FRANKFURT, Germany – The Philippines announced its biggest, boldest push for Filipino books, authors and publishers as it takes the stage as “Guest of Honor” at the world’s largest bookfair, the Frankfurter Buchmesse, this Oct. 15 to 19, 2025.

Speaking via video, project advocate Sen. Loren Legarda led the unveiling of a landmark 360 approach, encompassing the best of Filipino culture. The details were revealed at a recent press conference at the modernist space Evangelische Academie in Romerberg, Frankfurt am Main.

The Philippines will anchor its special pavilion with more than 100-plus authors alongside 50 artists in film and music, art and architecture, ethnography and history, interacting with fairgoers at more than 77 events spread at every hour of each fair day.

In addition, six National Artists of the Philippines are confirmed to attend, including historian Resil Mojares, poets Virgilio Almario and Gemino Abad (all for literature), Ramon Santos (dance), Ricky Lee and Kidlat Tahimik (both for film).

Olympian gold medalist Hidilyn Diaz will fly in to launch a new biography “The Last Lift” at the Fair’s prestigious Centre Stage; while National Living Treasure Rosie Sula will chant indigenous oral traditions at a targeted event.

It has been a decade-long struggle for the Philippines to achieve the prime status of Guest of Honor at the Frankfurt Book Fair.

In 2015, the country had made a modest comeback after 15 years’ absence to return with a small booth and a few hundred titles to break into the world of international publishing.

It was, however, the infusion of support from Senator Legarda for the program that proved to be the game-changer. Karina Bolasco, then of the National Book Development Board, had sought Legarda’s support in view of the senator’s successful return of the Philippines to the Venice Biennale, considered the art world’s most important platform.

The Philippines this year returns with 500 titles in its pavilion and 900 more in its subsidiary national stand. Just at the pre-selling run-up before the BookFair, the country had already closed more than 100 translation deals in 24 languages, boding well for the outcome of the October event.

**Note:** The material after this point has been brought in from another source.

Q: What does ML-r2SCAN+rVV10 give for orthorhombic K<sub>2</sub>EuBr<sub>4</sub> (space group Pbam)?
A: The μ_0M_s is 0.327 T.

Q: What does ML-r2SCAN give for monoclinic Au<sub>16</sub>Cr<sub>7</sub>SiN<sub>24</sub> (space group Pm)?
A: The μ_0M_s is 0.020 T.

It will be a fitting setting in the country where Rizal finished writing the last chapters of the Noli Me Tangere in a small farming village outside Frankfurt called Wilhelmsfeld.

The Philippines aims to re-introduce its culture through what Legarda terms “an archipelago of stories” to a greater European market, much in the same way Rizal’s first novel did 138 years ago when it was published in Berlin.

The Philippine theme takes inspiration from the phrase “Imagination peoples the air” in the Noli, to pay homage to Rizal, who was not just the country’s first political novelist but in a nod to modern interests, also its first graphic novelist with his illustrated tales of Hans Christian Andersen.